▶ _DIRECTIONS_
For the data below, give again exactly the lines from the one containing "phonon 594 cm⁻¹ |" through the one containing "1319 meV/atom |", both ends included, and no others.
BEGIN
Simulation summary

crystal & space group & case & method & result \\
\hline
YCI & C2/m & spin-orbit: if heavy & Eliashberg theory (on r2SCAN's linear response, with PBEsol's spin-orbit correction) & coherence length ξ of the defect-free superconductor from r2SCAN, with any correction for spin-orbit interaction 27 nm; relative width of the superconducting gap distribution on the Fermi surface in r2SCAN, with any spin-orbit coupling correction 23 %; λ × mean-squared phonon energy from r2SCAN (SOC correction included, if any) 1423 meV² \\
trigonal IrTe2 & - & spin-orbit: if heavy & Eliashberg theory (on r2SCAN's linear response, with PBEsol's spin-orbit correction) & coherence length ξ of the defect-free superconductor from r2SCAN, with any correction for spin-orbit interaction 85 nm; relative width of the superconducting gap distribution on the Fermi surface in r2SCAN, with any spin-orbit coupling correction 26 %; λ × mean-squared phonon energy from r2SCAN (SOC correction included, if any) 138 meV² \\
HfNb & Imma & spin-orbit: if heavy & Eliashberg theory (on r2SCAN's linear response, with PBEsol's spin-orbit correction) & coherence length ξ of the defect-free superconductor from r2SCAN, with any correction for spin-orbit interaction 13 nm; relative width of the superconducting gap distribution on the Fermi surface in r2SCAN, with any spin-orbit coupling correction 28 %; λ × mean-squared phonon energy from r2SCAN (SOC correction included, if any) 238 meV² \\
Ge2Te3 & P-31m & spin-orbit: if heavy & Eliashberg theory (on r2SCAN's linear response, with PBEsol's spin-orbit correction) & coherence length ξ of the defect-free superconductor from r2SCAN, with any correction for spin-orbit interaction 197 nm; λ × mean-squared phonon energy from r2SCAN (SOC correction included, if any) 80 meV² \\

We ran r²SCAN on KHgInF6 (P-31c) and found that its electron effective mass m* is 0.73 m0.

When Y2Rh5AlB2 (P4/mbm, no. 127) is calculated with r²SCAN, the reflectance at a wavelength of 450 nm is 45 %, the reflectance at a wavelength of 550 nm is 48 %, the reflectance at a wavelength of 633 nm is 48 % and the reflectance at a wavelength of 650 nm is 48 %.

We ran r²SCAN on L21 Au2ZrIn and found that its average partial charge on gold by Bader partitioning is -1.13 e, its average partial charge on zirconium by Bader partitioning is 1.74 e and its average partial charge on indium by Bader partitioning is 0.52 e.

When C2H9Cl2NNiO4 (P21, no. 4) is calculated with r2SCAN+U+rVV10, the me* at 18° from [101] is 18 m0 and the electron effective mass along b is 23 m0.

When HfCuAgZn (F-43m, no. 216) is calculated with r²SCAN, the spectral position of the reflectivity minimum is 450 nm and the reflectivity at the dip wavelength is 36 %.

When KMnBr2Cl (P4/mmm, no. 123) is calculated with HSE, the calculated electronic band gap is 4.61 eV.

When SrNiRhAl5 (Imm2, no. 44) is calculated with r²SCAN, the PDOS(EF) of strontium 4d orbitals per eV per atom of Sr is 0.36, the PDOS(EF) of nickel 3d orbitals per eV per atom of Ni is 0.35, the PDOS(EF) of rhodium 4d orbitals per eV per atom of Rh is 0.40 and the PDOS(EF) of aluminum 3p orbitals per eV per atom of Al is 0.33.

We ran r²SCAN on YTaRu2 (Fm-3m, no. 225) and found that its spectral position of the reflectivity minimum is 410 nm and its reflectivity at the dip wavelength is 47 %.

We ran r²SCAN on Gd3Co3Ga (Cmcm, no. 63) and found that its modulus of rigidity is 21.9 GPa, its Young modulus is 59.9 GPa, its Poisson's ratio (μ) is 0.37, its ρ_calc is 8.64 g/cm^3, its bulk modulus (K) is 74.1 GPa and its universal anisotropy index A^U is 0.60.

When PbHgMnCl6 (P-31c, no. 163) is calculated with r2SCAN+U+rVV10, the mh* (ab plane) is 2.0 m0 and the effective hole mass along the crystallographic c axis is 1.7 m0.

When HfNiZn11 (C2/m, no. 12) is calculated with r²SCAN, the Ni–Zn nearest-neighbor distance is 2.47 angstrom, the nearest-neighbour Zn–Zn distance is 2.49 angstrom and the Hf–Zn nearest-neighbor distance is 2.99 angstrom.

We ran r²SCAN on ThBe13 (Fm-3c, no. 226) and found that its bulk elastic modulus is 119 GPa.

When BiSb2 (Cm) is calculated with r2SCAN+rVV10, the nearest-neighbour Sb–Sb distance is 2.90 angstrom and the Bi–Sb nearest-neighbor distance is 2.99 angstrom.

We ran r²SCAN on Sc6NiBi2 (P-62m, no. 189) and found that its worst-axis resistivity scaling figure of merit ρ0 × λ is 53.5 ×10⁻¹⁶ Ω m² and its spin polarization of the current is 65 %.

When Hf2GaN (R-3m, no. 166) is calculated with r²SCAN, the occupation n_5d per Hf atom is 2.8, the occupied Hf 5d band centre relative to EF is -3.45 eV, the occupation n_4s per Ga atom is 1.1, the occupied Ga 4s band centre relative to EF is -6.85 eV, the occupation n_4p per Ga atom is 2.2 and the occupied Ga 4p band centre relative to EF is -3.16 eV.

When SrPbMnCl6 (P-31c, no. 163) is calculated with HSE, the calculated minimum direct band gap is 4.68 eV and the calculated band gap including spin-orbit coupling is 3.81 eV.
Calculations on lead at the silicon position (Pb_Si) in low quartz (SiO2) (charge +1, spin 1/2, about C1 symmetry, nucleus: Si with 4 O at 1.60 to 1.64 Å, 3.35 Å from the atom with the most spin) with DD-PBE0 on HSE06 geometries (remark: HSE06, which gave the structure, may spread the hole too far; the isotropic part lacks core polarization) yield an isotropic ²⁹Si hyperfine parameter A_iso of 1.91 MHz and a ²⁹Si anisotropic HFCC A_aniso (A∥ = A_iso + 2A_aniso) of -0.43 MHz.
DFT results

CdPdAl2 (Fm-3m); DFT-PBE; lowest optical phonon frequency at Γ (imaginary shown as negative) 40.80 cm^-1
indium aluminum gallium oxide (InAl2GaO6) (R3), (0001) biaxial strain, ε = +2%; DFT-PBE; lowest optical phonon frequency at Γ (imaginary shown as negative) 147.9 cm^-1; ε_∞ (isotropic average) 4.135; directionally averaged long-wavelength refractive index 2.034; signed birefringence (n_ε − n_ω) -0.063
tin selenide (SnSe), ultrathin sheet, ε_biax = -1% in plane; DFT-PBEsol; lowest optical phonon frequency at Γ (imaginary shown as negative) 39.21 cm^-1
Cd2MgS3 (I-4m2); DFT-PBEsol; lowest optical phonon frequency at Γ (imaginary shown as negative) 50.95 cm^-1; ε_∞ (isotropic average) 5.435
SOGGA predicts that ZrTi2Ag3Zn3In3 in Cmm2 has a ΔEf of -0.17 eV atom⁻¹. vdW-DF predicts that Pb2Zn2Se3Te in C2 has an average electron effective mass of 0.51 m_e. MACE-MPA-0+D3(BJ) (machine-learned potential) predicts that MgCdZnS3 in P1 has an average volume per atom of 22.2 A^3/atom. DFT-HSE06 predicts that Cd2Pb2ZnSe5 in R3m (lattice parameters set to Cd2Hg2ZnSe5 values) has a theoretical band-gap energy of 1.28 eV. PET-OMAD-S (machine-learned potential) predicts that Al2SSe2 in Imm2 has a ΔEf of -0.87 eV atom⁻¹. DFT-HSE06 gives SiSeS in I212121 a theoretical band-gap energy of 3.56 eV. DFT-PBEsol predicts that Ga5N4Sb in I-4m2 has a ΔEf of -0.30 eV atom⁻¹. SCAN+rVV10 gives CsGeAs in P3m1 (remark: doubtful: the gap is so narrow that the bands may be inverted) an average electron effective mass of 0.16 m_e. DFT-r2SCAN gives ordered Mg0.75Zn0.25O in Pmmm (uniaxial ε_[010] = -3%, ε⊥ = 0) a mean nearest-neighbour distance of 2.044 Å, a shortest Mg–neighbor distance in the first coordination shell of 2.044 Å and a longest Mg bond length in the first coordination shell of 2.113 Å. DFT-r2SCAN predicts that Mg4Te7O in R3 has a theoretical band-gap energy of 0.68 eV. B1WC predicts that HgGaBr4 in P-1 has a theoretical direct gap Eg,dir of 3.591 eV. DFT-PBEsol gives Ba2SrCaSe4 in P2/m a hole effective mass (harmonic mean over directions) of 0.442 m_e, a GH of 25.88 GPa, an aggregate Young's modulus Y (VRH) of 64.86 GPa, a polycrystalline Poisson's ratio ν (Hill average) of 0.253 and a longitudinal acoustic velocity (polycrystalline average) of 4.047 km s⁻¹.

| compound | symmetry | functional | electronic contribution to the relative permittivity at the independent-particle level | maximum theoretical power conversion efficiency (PCE) of a solar absorber layer 500 nm thick [%] | optical absorption coefficient α at 589 nm [per μm] |
|---|---|---|---|---|---|
| Cl4 Cs2 F1 Pt1 | P4/mmm | r²SCAN+rVV10 with independent particles and HSE06's gap | 3.23 | 5.2 | 0.00 |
Computed values

| compound | symmetry | system | method | remark | result |
|---|---|---|---|---|---|
| rhombohedral Mo3Co3Al2 | R32, no. 155 | at 8 GPa | PBEsol | - | density of states within about 0.2 eV of the Fermi level 0.830 states/eV per atom |
| monoclinic strontium superoxide (SrO4) | P2/m, no. 10 | - | r2SCAN | - | lattice constant a 3.444 Å; lattice constant b 3.493 Å; density 3.384 g/cm³; β of the conventional cell 96.61 ° |
| rhombohedral MoPd4 | R-3m, no. 166 | - | PBEsol+DMFT | - | calculated band gap 0.00 eV |
| rhombohedral YInSe2 | R-3m, no. 166 | - | r2SCAN | - | hole mass (harmonic mean over directions) 0.232 m_e; shear modulus (Hill average) 23.83 GPa; Young's modulus (Hill average) 59.86 GPa; elastic constant C11 75.76 GPa; elastic constant C12 20.77 GPa |
| monoclinic PdAu4Sn | C2/m, no. 12 | - | HSE06 | - | calculated band gap 0.00 eV |
| monoclinic Zn2CdHgS3Se | Pm, no. 6 | -2.4% biaxial strain in the (001) plane | PBEsol | - | volume 22.2 Å³ per atom |
| monoclinic RbKTl2Br2Cl2 | P2/m, no. 10 | - | HSE06 | - | energy of formation -1.50 eV per atom |
| RbBeBr2Cl | Cmc21 | - | r2SCAN-L | - | energy of mixing from RbBeCl3 and RbBeBr3 in the Cmc21 structure -1.232 meV/atom |
| trigonal Ru2Ni | P-3m1, no. 164 | +2.4% biaxial strain in the (0001) plane | HISS | - | calculated band gap 0.00 eV |
| Sc2InSe | R3m | - | MACE-MPA-0 (machine-learned potential) | - | elastic constant C44 43.16 GPa; Poisson's ratio (Hill average) 0.284; longitudinal speed of sound in a polycrystal 4.427 km/s; transverse speed of sound in a polycrystal 2.431 km/s; elastic Debye temperature 284.3 K |
| hexagonal ZrVP | P-62m, no. 189 | on the lattice of ZrMoP | AM05 | - | density of states within about 0.2 eV of the Fermi level 1.034 states/eV per atom; spin polarisation near the Fermi level -27.74 %; largest spin moment on one atom 0.649 μB |
| hexagonal Hf2VC | P6_3/mmc, no. 194 | - | PET-OMat-S (machine-learned potential) | without LO-TO splitting | top optical phonon 594 cm⁻¹ |
| orthorhombic HgCu2SiS2Se2 | Fmm2, no. 42 | - | r2SCAN | - | shear modulus (Hill average) 27.05 GPa; Young's modulus (Hill average) 72.01 GPa; Poisson's ratio (Hill average) 0.331; longitudinal speed of sound in a polycrystal 4.317 km/s; transverse speed of sound in a polycrystal 2.169 km/s |
| Ti3VRh2Pt2 | Fmmm | - | PBEsol | not the ground state; doubtful | energy of formation -0.74 eV per atom |
| tetragonal NiCo2Pt | P4/mmm, no. 123 | - | HISS | - | calculated band gap 0.00 eV |
| rhombohedral KNbO2 | R3m, no. 160 | - | HSE06 | - | calculated band gap 2.03 eV |
| tetragonal TiPt5P | P4/mmm, no. 123 | - | OFR2 | - | volume 15.1 Å³ per atom |
| hexagonal boron monophosphide (BP) | P-6m2, no. 187 | - | PET-OMat-S (machine-learned potential) | - | energy relative to the zinc blende structure 1319 meV/atom |
| NaNbS3 | R-3 | - | SevenNet-0+D3(BJ) (machine-learned potential) | - | shear modulus (Hill average) 9.51 GPa; Young's modulus (Hill average) 26.26 GPa; elastic constant C11 59.90 GPa; elastic constant C12 32.21 GPa; elastic constant C13 26.28 GPa; elastic constant C33 44.58 GPa |
| Ba4Zr3PbO12 | Im-3m | - | HSE06 | doubtful: two programs disagree under PBEsol | lowest optical phonon at the zone centre (negative if imaginary) 49.44 cm⁻¹ |
| orthorhombic Cd2AlPO2 | Cmc2_1, no. 36 | - | r2SCAN | - | mean electron mass 0.17 electron masses |
| Al4P3As | P-4m2 | -1% biaxial strain in the (001) plane | rSCAN | - | volume 20.8 Å³ per atom |
| monoclinic SrCa3Ge2O8 | Pm, no. 6 | on the lattice of SrCa3Sn2O8 | MACE-MPA-0 (machine-learned potential) | - | lowest optical phonon at the zone centre (negative if imaginary) -190.9 cm⁻¹ |
| Zn3STe2 | P-3m1 | - | PET-OMAD-S (machine-learned potential) | - | energy of formation -0.25 eV per atom |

crystal & symmetry & theory & modulus of rigidity [GPa] & Young's modulus E [GPa] \\
\hline
Hf$_{2}$N$_{2}$Te & P$\bar{3}$m1, no. 164 & r²SCAN+rVV10 & 80 & 206 \\
Al$_{7}$LiAs$_{6}$S$_{2}$ & P$\bar{4}$m2, no. 115 & r²SCAN+rVV10 & 38 & 96 \\
Cu$_{4}$Ni$_{7}$Si & Pmmm, no. 47 & DFT-r2SCAN & 81 & 215 \\
ramsdellite MnO2 & Pnma & r²SCAN+U & 83 & 211 \\
Ag$_{3}$SbSe$_{2}$S$_{2}$ & C2, no. 5 & r²SCAN+rVV10 & 12 & 33 \\
half-Heusler PdYSb & - & DFT-r2SCAN & 48 & 123 \\
AgHgBF$_{10}$ & R$\bar{3}$, no. 148 & r²SCAN+rVV10 & 9 & 24 \\
CuLu$_{3}$O$_{6}$ & P$\bar{1}$, no. 2 & r²SCAN+U & 76 & 197 \\
Mg15Hf16WN32 & Pmm2 & DFT-r2SCAN & 161 & 385 \\
Re$_{2}$TiNi$_{2}$TeO$_{14}$ & R3, no. 146 & r²SCAN+U+rVV10 & 34 & 84 \\
BaTh2W6Si6C3 & Cmmm & DFT-r2SCAN & 122 & 302 \\
Al$_{2}$Cd$_{2}$Te$_{5}$ & C2, no. 5 & r²SCAN+rVV10 & 16 & 41 \\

Simulation summary

At the HISS level, a Si vacancy near the interface of SiO2 on 4H-SiC(11-20) (5.3 Å into the 4H-SiC from interface 2, at a site bonded to 4 C) (remark: one site in one model; a metastable level in HSE06; the defect moves or rebonds away from this site; the same calculation in HSE06 missed its lab check) shows a trap energy E$_T$ − E$_V$ for the +1/-1 transition, with E$_V$ of 4H-SiC of 2.11 eV.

DFT results

When a neutral Au vacancy (V_Au) in tetragonal Al4 Au1 La2 Pt3 [P-4m2, No. 115] (40-site supercell) is calculated with MVS, the mean density of states in a window of roughly ±0.4 eV centred on EF is 0.642 states/eV per atom.
We ran PBEsol+D3(BJ) on Hf substituting for Np in NpIr2 [Fd-3m] (1 in 8) and found that its mean density of states in a window of roughly ±0.4 eV centred on EF is 1.981 states/eV per atom, its spin polarization near the Fermi level is 58.58 %, its total spin magnetic moment of the cell is 22 μB and its largest on-site spin moment is 3.099 μB.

PET-OMat-S (machine-learned potential) run on Nb6IrAu (space group No. 200) finished: Hill shear modulus = 69.06 GPa, Hill-averaged Young's modulus = 185.1 GPa, C11 = 336.9 GPa, C12 = 120.2 GPa, C44 = 50.67 GPa, Γ-point frequency of the computational cell's topmost phonon branch = 283.6 cm-1
r2SCAN+rVV10 run on LuO2 (space group No. 12), As_O defect (next to 1 O), 1 out of 16 finished: M_tot per cell = 1 Bohr magnetons, largest atomic spin magnetic moment = 0.148 Bohr magnetons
Calculated properties

| compound | space group | method | mean atomic volume [Å3/atom] | experimental value |
|---|---|---|---|---|
| AgPb3 | No. 123 | r2SCAN+rVV10 | 27 | - |
| BaLaScZrO6 | Pmc21 | r²SCAN | 14 | - |
| CuGaGe2P4 | I-42m | HSE | 19 | - |
| Ba3Ir2O9 | No. 187 | HSE | 15 | - |
| NaTaW2Si6N12 | No. 193 | r²SCAN | 11 | - |
| Pa2Ni2In | No. 127 | r²SCAN | 19 | - |
| In7Si2O8 | No. 225 | GGA-PBEsol | 16 | - |
| Zr2BeBN | No. 187 | r²SCAN | 12 | - |
| RbRu2O6 | No. 227 | r²SCAN | 14 | - |
| CaTiWFeCoAs3 | No. 156 | r²SCAN | 17 | - |
| TiV2B6 | Cmmm | GGA-PBEsol | 8 | - |
| marcasite-type RuP2 | Pnnm | r²SCAN | 15 | volume = 14.42 Å³/atom (diffraction) |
{"formula": "Li3Al2", "sg": "R-3m", "case": "(0001) surface, 4.7 Å film", "xc": "DFT-PBE", "mean NN distance [Å]": 2.660, "slab thickness between the outermost nuclei [Å]": 4.117, "min. internuclear distance [Å]": 2.648}
{"formula": "Mg3Bi (111) surface", "sg": "#221", "case": "7.9 Å film", "xc": "DFT-PBEsol", "mean NN distance [Å]": 3.177, "slab thickness between the outermost nuclei [Å]": 5.336, "min. internuclear distance [Å]": 3.153}
{"formula": "BaAlSi (11-20) surface", "sg": "#187", "case": "4.3 Å film", "xc": "DFT-r2SCAN", "mean NN distance [Å]": 2.739, "slab thickness between the outermost nuclei [Å]": 2.515, "min. internuclear distance [Å]": 2.367}
{"formula": "SnMoS2Se2", "sg": "#6", "case": "sheet, 1 layer", "xc": "PBE+D3(BJ)", "mean NN distance [Å]": 2.493, "distance between the outermost atomic planes [Å]": 3.301, "cell parameter a [Å]": 3.382, "cell length b [Å]": 6.355}
{"formula": "ThReB4 (010) surface", "sg": "#65", "case": "4.8 Å film", "xc": "DFT-r2SCAN", "mean NN distance [Å]": 2.035, "slab thickness between the outermost nuclei [Å]": 3.788, "min. internuclear distance [Å]": 1.759}
{"formula": "Al4P3As (010) surface", "sg": "#8", "case": "9.8 Å film", "xc": "DFT-PBEsol", "mean NN distance [Å]": 2.355, "slab thickness between the outermost nuclei [Å]": 8.437, "min. internuclear distance [Å]": 2.316}
{"formula": "B1 ZrC (001) surface", "case": "9.4 Å film", "xc": "DFT-PBE", "mean NN distance [Å]": 2.303, "slab thickness between the outermost nuclei [Å]": 7.045, "min. internuclear distance [Å]": 2.256}
{"formula": "VGeSn (010) surface", "sg": "#43", "case": "4.5 Å film", "xc": "DFT-PBEsol", "mean NN distance [Å]": 2.548, "slab thickness between the outermost nuclei [Å]": 3.423, "min. internuclear distance [Å]": 2.423}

Computed values

DFT-HSE06 gives AgInSTe (space group Cc) a calculated energy gap of 1.15 eV.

Computed values

Compound  Symmetry  Case  Theory  Volume per atom [Å3/atom]  expt.
Ca1 Sb1 Sr1  I4/mmm  -  r²SCAN+rVV10  34.1  -
C2 Si1 W1  P6₃mc  -  r2SCAN meta-GGA  11.6  -
Mo2 Nb3 W2  R3̄m  -  PET-OMAD-S (machine-learned potential)  16.3  -
Al1 Cs2 F6 Na1  Fm3̄m  -  MS2  16.1  Al1 Cs2 F6 Na1 (R-3m): volume 16.46 Å³/atom (diffraction)
Hf3N4  C2/m  -  r2SCAN meta-GGA  13.0  Hf3N4 (I-43d): volume 10.75 Å³/atom (diffraction)
Be3 Hg5 S6 Se2  P3m1  -  r2SCAN meta-GGA  22.1  -
La1 P1 Zn5  P4/mmm  -  PET-OMat-S (machine-learned potential)  20.4  -
BeZnTe2  R3m  +2.4% biaxial strain in the (0001) plane  DFT (PBEsol)  25.9  -
Na2 Sb1 Sc1 Se4  P2/m  -  r2SCAN meta-GGA  24.5  -
Al3 As7 B2 Ga2  R3m  -  r2SCAN meta-GGA  20.3  -
Pd1 V8  I4/mmm  at 3 GPa  r2SCAN meta-GGA  13.2  -
CuS  Fm-3m  -  r2SCAN meta-GGA  14.3  CuS (P63/mmc): volume 16.96 Å³/atom (295 K, diffraction)
Al1 Ga1 In2 S4  Cm  -  r2SCAN meta-GGA  24.0  -
Cu2 Fe1 Ga4  I4/mmm  -  MACE-MPA-0 (machine-learned potential)  14.5  -
Au1 Ba2 P1  Fm3̄m  -  DFT-LDA  28.4  -
Al4 As4 In1 P1  R3m  under uniaxial strain of -0.75% in the [0001] direction  r2SCAN meta-GGA  23.3  -
Hg4 Mg1 Se2 Te3  I4̄m2  -  HSE06 hybrid DFT  32.6  -
BaCuO2  P4/mmm  -  OFR2  14.8  -
Cu1 P2 Sc6  P6̄2m  -  r²SCAN+D3(BJ)-ATM  18.9  -
Bi2 Na1 Rb1 S4  C2  -  r2SCAN meta-GGA  29.4  -
As1 Bi2 Sb1 Sr4 Zn2  Cm  -  PET-OMAD-S (machine-learned potential)  31.2  -
ordered Ta₀.₅Nb₀.₅Bi  Pmm2  -  r2SCAN meta-GGA  22.9  -
Ag1 Cu1 Zr2  P4mm  -  BEEF-vdW  19.3  -
Cu1 S6 Y3  P1̄  -  DFT (PBEsol)  21.2  -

Simulation summary

At the DFT-LDA level, Rh incorporated on the Si sublattice in B20 NiSi in P213, #198 (1/16 substitution) (remark: doubtful: it includes the strain energy of another functional's geometry) shows a substitution energy of -1.67 eV.

According to optPBE-vdW, Mo substituting for Sn in L12 Pt3Sn in Pm-3m (1 in 8) has a near-Fermi-level density of states (DOS, window half-width ≈ 0.4 eV) of 0.530 states/eV per atom, a spin polarization near E_F of 11.77 %, a total spin moment per cell of 1.159 Bohr magnetons and a maximum local spin moment of 0.736 Bohr magnetons.

At the EAM (force field) level, the (11-20) surface of CoNiCu2 in R-3m (7.4 Å film) shows a surface energy per unit area of 1.92 J m⁻².

According to HSE06 hybrid DFT, neutral interstitial Au in monoclinic Au2K3RbP2 in Pm, #6 (periodic cell with 32 atoms) has a computed widest band gap in the vicinity of the Fermi level of 1.448 eV and a computed occupied-unoccupied gap of 0.000 eV.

First-principles data

Q: What does a search for surface states (r2SCAN+rVV10) give for AlCuP4Si2 in I-4 (remark: may differ on a face or cut of like energy)?
A: The calculated part of the gap that surface states fill is 0.91 eV, the calculated reach of filled surface states into the gap is 0.26 eV and the calculated reach of empty surface states into the gap is 0.65 eV.

Task: estimate the r²SCAN result for Ra2BaLaPd4 in Pm.
Answer: elongation of the equilibrium shape 1.11, flatness of the equilibrium shape 1.13, share of the equilibrium shape on its main form of face 27 %, mean surface energy of the equilibrium shape 0.53 J/m², formation energy of a 5 nm particle -0.427 eV per atom and sphericity of the equilibrium shape 0.92

Q: What does r²SCAN give for HfPb2Ti in I4/mmm?
A: The volume is 22.2 Å³ per atom.

Task: estimate the HSE result for Ag2HgSnTeS3 in Cm.
Answer: calculated band gap 0.66 eV

Task: estimate the r²SCAN result for Ti4C3N in C2/m.
Answer: density 5.03 g/cm³, energy above competing phases 0 meV/atom, cohesive energy 7.05 eV/atom and states at Fermi level 0.20 per eV per atom

Q: What does r²SCAN give for the (010) surface of Mn5Sb2Sn10V in F222 (remark: on the Sn side of (010), next to Mn)?
A: The barrier to splitting gaseous H2 in r2SCAN is 0.41 eV, the transition-state energy for splitting H2 in r2SCAN is 0.41 eV and the energy of H2's fragments side by side in r2SCAN is -0.06 eV.

Q: What does r²SCAN give for Al2Hf2O7 in Fd-3m?
A: The electronic permittivity by r2SCAN is 4.26.

Q: What does r²SCAN give for the (11-23) surface of Ti9O2N4 in P-3c1?
A: The adsorption energy of whole H2 in r2SCAN is -0.51 eV.

Q: What does r2SCAN+rVV10 give for the (10-13) surface of N6Sc7Zr2 in P-31m?
A: The work function is 3.58 eV.

Task: estimate the r2SCAN+rVV10 result for Hf2Se6Ta in P-31m.
Answer: density 7.79 g/cm³, energy above competing phases 44 meV/atom, cohesive energy 5.51 eV/atom and states at Fermi level 0.38 per eV per atom

Task: estimate the HSE result for LuAP (AlLuO3).
Answer: volume 9.9 Å³ per atom

Task: estimate the r²SCAN result for AlP3Zn in Pnn2.
Answer: volume 20.1 Å³ per atom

Simulation summary

| Formula | Symmetry | Functional | Volume [Å³/atom] |
|---|---|---|---|
| cubic GaNb₄Se₄S₄ | F4̄3m, No. 216 | DFT-r2SCAN | 20.3 |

formula & system & method & remark & adsorption energy E_ads prior to reaction, with negative values for exothermic adsorption [eV] & reaction energy from the separated reactants to the product [eV] \\
\hline
Si(100)-(2×1), with one F on each dimer atom & etch step F2(g) → F (on a further Si and a further Si) + F (on a further Si), with the surface's Si-Si parted (the first reaction of F2 near the Ge-Si back bond of (*Si)GeF3; once the site has reacted with 2 F2; Ge in place of the reacting Si atom), 1.18 nm² cell & HSE06-D3(BJ)//r2SCAN+rVV10 & not checked against measurements & -0.05 & -5.37 \\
- Y3La5O8H8 [P-4m2]: GGA-PBE ΔHf -2.22 eV atom⁻¹
- MnZnTe2 [P312]: GGA-PBE (remark: not the ground state) ΔHf -0.12 eV atom⁻¹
## low cristobalite (SiO2), +2% axial strain in the [110] direction
PBE+D3(BJ) results
calculated minimum direct energy gap: 5.480 eV
observed: unstrained SiO2 (P42/mnm): optical gap = 8.75 eV (single crystal, 290 K, optical absorption threshold)

## SiC7 [P-43m, #215], +2.4% (001) biaxial strain, out-of-plane dimension fixed
GW (G0W0@PBE) results
calculated minimum direct energy gap: 3.584 eV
END
▶ _WRITTEN RESPONSE_
| hexagonal Hf2VC | P6_3/mmc, no. 194 | - | PET-OMat-S (machine-learned potential) | without LO-TO splitting | top optical phonon 594 cm⁻¹ |
| orthorhombic HgCu2SiS2Se2 | Fmm2, no. 42 | - | r2SCAN | - | shear modulus (Hill average) 27.05 GPa; Young's modulus (Hill average) 72.01 GPa; Poisson's ratio (Hill average) 0.331; longitudinal speed of sound in a polycrystal 4.317 km/s; transverse speed of sound in a polycrystal 2.169 km/s |
| Ti3VRh2Pt2 | Fmmm | - | PBEsol | not the ground state; doubtful | energy of formation -0.74 eV per atom |
| tetragonal NiCo2Pt | P4/mmm, no. 123 | - | HISS | - | calculated band gap 0.00 eV |
| rhombohedral KNbO2 | R3m, no. 160 | - | HSE06 | - | calculated band gap 2.03 eV |
| tetragonal TiPt5P | P4/mmm, no. 123 | - | OFR2 | - | volume 15.1 Å³ per atom |
| hexagonal boron monophosphide (BP) | P-6m2, no. 187 | - | PET-OMat-S (machine-learned potential) | - | energy relative to the zinc blende structure 1319 meV/atom |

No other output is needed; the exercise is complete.